¿Ojo? ¡Ojo! [¿Ojo? ¡Ojo!]
- 1981
- Acrylic on canvas (Diptych)
- 89,8 x 69,7 cm
- Cat. P_591
- Acquired in 1996
¿OJO? ¡OJO! (1981), which can be roughly translated as Eye? Watch Out!, is a diptych in which Carlos Alcolea duplicates a schematic face and combines image and text in the same place. Alcolea uses a minimum of simple strokes to create an image that tallies with the word ‘¿Ojo?’ (Eye?) on the first canvas, with its red, crimson and earth tones. He applies an identical system for the second canvas, but there he uses a black background and modifies the word to turn it into ‘¡Ojo!’ (Watch out!). He “camouflages” the exclamation marks as a pair of stylish earrings on either side of the face in the portrait as his way of converting the question into an enthusiastic exclamation.

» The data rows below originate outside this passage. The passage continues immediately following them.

Formula  Symmetry  Case  Method  Remark  Result
Ni(CH3N(CH3)CH2C(CH3)O) adsorbed on Ni-terminated δ-Ni2Si(100) (axes b < a < c)  -  -  rev-vdW-DF2  -  C-O bond length of the adsorbed species 1.30 Å; C-N bond length of the adsorbed species 1.49 Å
dipolar dissociation (DD) channel e⁻ + TiO(OH) → [OH]⁻ + [TiO]⁺ + e⁻ (gas phase)  -  -  B2GP-PLYP-D3(BJ)//ωB97X-D3(BJ)  not checked against measurements  thermochemical threshold at 0 K 9.63 eV
gas-phase reaction GeCl3(NHEt) → GeHCl3 + HN=CHMe  -  -  ωB97M(2)//PBE0-D3(BJ)  not checked against measurements  enthalpy of activation at 298 K (one step) 290.2 kJ mol⁻¹
amorphous SiOₓ with x = 1.5 (modelled as Si44O66)  -  reaction Si-O + H2O → Si-OH + H-O of one molecule with one Si-O bond, at one 1.64 Å bond picked for a low transition state, with the attacked Si bonded to 3 O and 1 Si, and the leaving O to 2 Si at an angle of 141° to the bond, before the molecule comes  r²SCAN+rVV10  the glass is a bond-switching model  Bader charge on the attacked Si atom 2.45 e; Bader effective charge of the departing O atom -1.63 e
CO2 on amorphous SiO2 with 4.1 Si-CH3 groups/nm²  -  coverage 0.69 per nm², reacted: C2H3O2 (with CH3 from the surface, on Si)  HSE06-D3//r²SCAN+rVV10  not checked against measurements; one small patch, and a learned potential made the glass; other products may be lower  energy change on reactive adsorption of the gas-phase molecule (negative if exothermic) -0.80 eV
HfO2 on SiO2 (both amorphous, model 2)  -  O atom (bonded to 2 Hf at 1.91 to 1.92 Å with an angle of 146°; 2.7 Å into the amorphous HfO2 from the interface) in a stack  HSE06 hybrid DFT  one small model of the interface  ground-state O partial charge from intrinsic atomic orbitals -0.70 e
tetragonal P42/nmc HfO2 with Y substituting 12.5% of the cation sites and charge-compensating vacancies on 3.12% of the O sites  -  zero external stress, random alloy modelled by one Hf28Y4O62 SQS  r²SCAN+rVV10  the tetragonal cell is distorted, and is tetragonal only on average; the cell is held, and may deform if free  mean Born dynamical charge of Y 3.95 e; mean Born dynamical charge of Hf 5.19 e; mean Born dynamical charge of O -2.60 e
7 at.% F-doped silica glass (SiOF) modeled as Si36F8O68  -  one triplet O2 molecule  transition-state theory on r²SCAN on r²SCAN+rVV10 geometries  not checked against measurements; the glass is a bond-switching model; the search can miss sites where the gas takes an electron or reacts; uncertain by an order of magnitude or more; a real film may be far more permeable; in some cells the top is approximate, as no saddle converged  decadic logarithm of the gas permeability coefficient in mol/(m s Pa), low-concentration limit, 25 °C, median of 5 model cells -24.7; decadic logarithm of the gas permeability coefficient in mol/(m s Pa), low-concentration limit, 200 °C, median of 5 model cells -21.1; decadic logarithm of the gas permeability coefficient in mol/(m s Pa), low-concentration limit, 400 °C, median of 5 model cells -19.2; decadic logarithm of the gas permeability coefficient in mol/(m s Pa), low-concentration limit, 900 °C, median of 5 model cells -17.2
gaseous InMeCl2  -  -  PBE0-D3(BJ)  -  molecular dipole moment 3.70 D; HOMO level -8.54 eV; theoretical E_LUMO − E_HOMO 6.80 eV; vibrational zero-point energy 99.1 kJ mol⁻¹; standard molar entropy S°_m(298 K) 354 J/(mol K); ω of the strongest IR band (harmonic) 365 cm⁻¹
a-InGaZnO4 model prepared by cooling at 270 K/ps  -  Ga atom (bonded to 4 O; 3.23 Å from the defect) at an O vacancy holding one H (charge -1; as H on metal; the missing O was bonded to 2 In and 2 Zn; nearest metals Zn at 1.7 Å, Zn at 1.9 Å, In at 2.7 Å, In at 2.7 Å and Ga at 3.2 Å)  LAK on r²SCAN geometries  such values missed their lab check; a learned potential made the glass; metals trap two of the electrons, and in HSE06 such forms are almost never as stable as charge +1; includes a lasting rearrangement of the glass  ⁷¹Ga quadrupolar coupling constant C_Q 26.3 MHz
wurtzite AlN  P63mc  Zn on Al's site, charge -1, no free-carrier scattering, 1e20 defects/cm³, averaged over directions  r²SCAN + T-matrix and Boltzmann transport  this method missed its lab check on dopants that give free carriers; the defect's scattering is probably a little low  κ_ph at T = 200 K 255 W/mK; κ_ph at T = 400 K 127 W/mK; κ_ph at T = 600 K 87.6 W/mK
gas-phase reaction MoCpMe(CO)3 + NH3 → MoCp(NH2)(CO)3 + CH4  -  -  ωB97M-V//PBE0-D3(BJ)  not checked against measurements  enthalpy change of the reaction at 298 K -2.9 kJ mol⁻¹; Gibbs free energy of reaction at 298 K and 1 bar -1 kJ mol⁻¹; Gibbs free energy of reaction at 500 K and 1 bar 1 kJ mol⁻¹; Gibbs free energy of reaction at 700 K and 1 bar 3 kJ mol⁻¹
4H-SiC (0001) surface with all dangling bonds capped by H  -  reaction SiCl2(g) + H* → SiHCl2* (insertion in a surface bond) at a surface Si atom, lateral cell area of 0.98 nm²  transition-state theory on rev-vdW-DF2//r²SCAN+rVV10  not checked against measurements  log10 of the number of barrier crossings per second per free site from the gas at 1 Torr, 1100 °C -0.5; log10 of the number of barrier crossings per second per free site from the gas at 1 Torr, 1350 °C -0.1; log10 of the number of barrier crossings per second per free site from the gas at 1 Torr, 1600 °C 0.2
an isolated pair of neutral P and Bi atoms  -  lowest electronic state found, spin-unrestricted  scalar-relativistic MP2  unlike r2SCAN's  excess of α over β electrons at an interatomic distance of 0.6 Å 0.00
O interstitial in amorphous In-Ga-Zn-O (In:Ga:Zn = 3:1:1)  -  net charge -1, bond distances: O-Ga 1.93 Å, O-In 2.06/2.18 Å  r2SCAN meta-GGA  a learned potential made the glass; a lower form of another sort isn't counted  Bader charge of that O -1.16 e
GaSb (gallium antimonide)  F-43m  slip by 1/2[1-10] on the (111) plane, shuffle set, p = 2×10²⁰ cm⁻³  LDA on r²SCAN geometries  not checked against measurements  γ_us (normal relaxation only) 924 mJ/m²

In his exhaustive study ‘Alcolea’s Aesthetic Thinking’, critic and curator Óscar Alonso Molina analyses the ‘linguistic undertaking’ of this painting and the relationships between text and image in the artist’s oeuvre. He writes that ‘Alcolea states that “the difference between speaking and writing poses the same problem as between looking and painting” and applies this to his ¿Ojo?¡Ojo! series, where he equivocally paraphrases the basic lines of the nose, eyes and ears’. Alonso Molina also considers the play of ‘literality’ that Alcolea deploys in his paintings and his ‘identification of the painting’s surface with other planes’, as aspects which, he argues, are again present in ¿Ojo?¡Ojo!. Alluding to Paul Valéry’s legendary phase that ‘the deepest of all is the skin’, Alcolea would state that ‘what is painted is the skin and it has no depth’.

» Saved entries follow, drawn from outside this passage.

HSE06+rVV10 on r2SCAN+rVV10 geometries run on one Sc atom on a free-standing octahedral (1T) ZrS2 monolayer missing one S atom from its upper face, where it lands from above, in a periodic sheet of 47 atoms finished: top filled electronic level, measured from the vacuum level on the side where the atom sits = -4.70 eV, lowest unoccupied level relative to vacuum on the atom side = -4.37 eV
HSE06 run on regular Si-Si bond with added H near the interface of SiO2 on Si(001), 0.2 Å into the amorphous SiO2 from interface 2 (remark: one site in one model; the passivant doesn't stay bonded at the defect) finished: total spin moment in charge state -1 = 0.00 μB, shortest interatomic distance from the H atom to a bonded neighbour, Si, charge state -1 = 1.5 Å, IAO charge on the hydrogen atom (q = -1) = -0.17 e
rev-vdW-DF2 run on the reaction cyclo[CCHCHCHCHCH]* + O* → cyclo[CCHCHCCHCH]* + OH* on W(110) finished: length of the breaking C-H bond in the transition state = 1.63 Å, H-O bond length in the transition state (forming bond) = 1.16 Å, absolute value of the transition-state imaginary frequency, frozen slab = 1062 1/cm, Q_ads^TS (Bader, net) = -2.31 e, ZPVE correction to the forward barrier height = -0.16 eV
RPBE//r2SCAN+rVV10 run on surface-fluorinated α-Al2O3(0001), 15.3 F nm⁻², reaction Al* + 3 F* + 3 Ga(NMe2)3(g) → Al vacancy + Al(NMe2)3(g) + 3 GaF(NMe2)2(g) at a top Al atom (originally bonded to 3 O and 3 F), 1.37 nm² cell (remark: r2SCAN+rVV10 missed its lab check on which materials etch; the last uptake includes an O atom's return to its site) finished: overall reaction energy per atom removed = 3.10 eV
rev-vdW-DF2//r2SCAN+rVV10 run on methylated amorphous SiO2 with 2.8 × 10¹⁴ Si-CH3/cm² and 1.4 × 10¹⁴ OH/cm² (SiOCH model), reaction O-H* + TiBr4 → O-TiBr3* + HBr, 1.45 nm² cell (remark: r2SCAN+rVV10 missed its lab check on barriers; one patch of a glass that a learned potential made; the slab may have a lower form) finished: energy barrier with respect to the adsorbed state = 0.45 eV, apparent activation energy relative to the separated reactants = 0.04 eV
PBEsol + Boltzmann transport with a constant mean free path run on Rh3Tl2S2 (R-3m), r2SCAN structure (remark: the same calculation in r2SCAN missed its lab check) finished: ordinary Hall effect (OHE) coefficient in a weak a-axis magnetic field at 295 K (negative for electrons) = 4.71 ×10⁻¹⁰ m³/C, ordinary Hall resistivity per unit field ρ_H/B at 295 K for weak B along c (negative for electron-like conduction) = 6.95 ×10⁻¹⁰ m³/C, low-field ordinary Hall constant at 295 K, averaged over field directions (positive if hole-like) = 5.46 ×10⁻¹⁰ m³/C
r2SCAN run on heavily Sn-doped 4H-SiC (P6_3mc) with 2.78% substitution on the Si sublattice (1.3×10²¹ cm⁻³), periodic array of neutral dopants, site beside 4 C (hexagonal), at the undoped r2SCAN lattice, site symmetry 3m (remark: not checked against measurements; another form is close in energy, and other methods may prefer it) finished: relative change in lattice parameter c on relaxing the cell = 0.442 %, lattice strain perpendicular to the c axis upon cell relaxation = 0.447 %, lattice strain Δa/a_0 normalised by the number of dopant atoms per unit volume = 3.31 Å3, theoretical shift in band-gap energy when only the dopants' lattice strain is included = 0.001 eV
PBEsol on r2SCAN geometries run on elemental ruthenium (P6_3/mmc), S on Ru's site at the top of the slip by 1/3[1-100] on (0001) (remark: not checked against measurements; the reference site may not be converged; a lower structure may be missing) finished: segregation energy at the site closest to the fault plane (negative = bound) = -0.871 eV
PBE0-D3(BJ)//ωB97X-D3(BJ) run on the gas-phase ion-pair formation e⁻ + Y(EtCp) → Y⁺ + EtCp⁻ + e⁻ (remark: not checked against measurements; a ground state's spin is unsure) finished: 0 K thermochemical limit for the reaction = 8.54 eV
r2SCAN+rVV10 run on a free-standing (110) film of 8 cation layers cut from monoclinic (P21/c) ZrO2, with 3 HF taken up on each face per 39 Å² cell (remark: not checked against measurements; sensitive to the arrangement of H) finished: magnitude of the vacuum-level step across the film = 0.00 eV, IP − IP_bare (each from the bulk valence band edge and averaged over both faces) = 1.93 eV
harmonic transition-state theory on rev-vdW-DF2 run on surface reaction CHCO_ads → CH_ads + CO_ads over Ir(111) (remark: this method missed its lab check on barriers) finished: log10 k_fwd (s⁻¹) at 200 °C = 9.4, log10 k_fwd (s⁻¹) at 300 °C = 10.1, log10 k_fwd (s⁻¹) at 400 °C = 10.6, log10 of the reverse reaction rate per site in s⁻¹ at unit coverages and 300 °C = -2.0
r2SCAN+rVV10 run on supported Ru_3 cluster on bare GaN(10-10), unreacted with the surface (remark: this method missed its lab check; the flat form isn't level) finished: energy of the heaped or upright form less the flat-lying form = 0.60 eV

Thanks to his astonishing use of language and wordplay, Carlos Alcolea occupies a place in the genealogy of art whose closest reference is the impenetrability and irony of Marcel Duchamp. At the same time, his profuse, unexpected iconography points to a complex, erudite imagery at the service of an intellectual output that has been connected to British pop art and figures such as David Hockney and Alex Katz.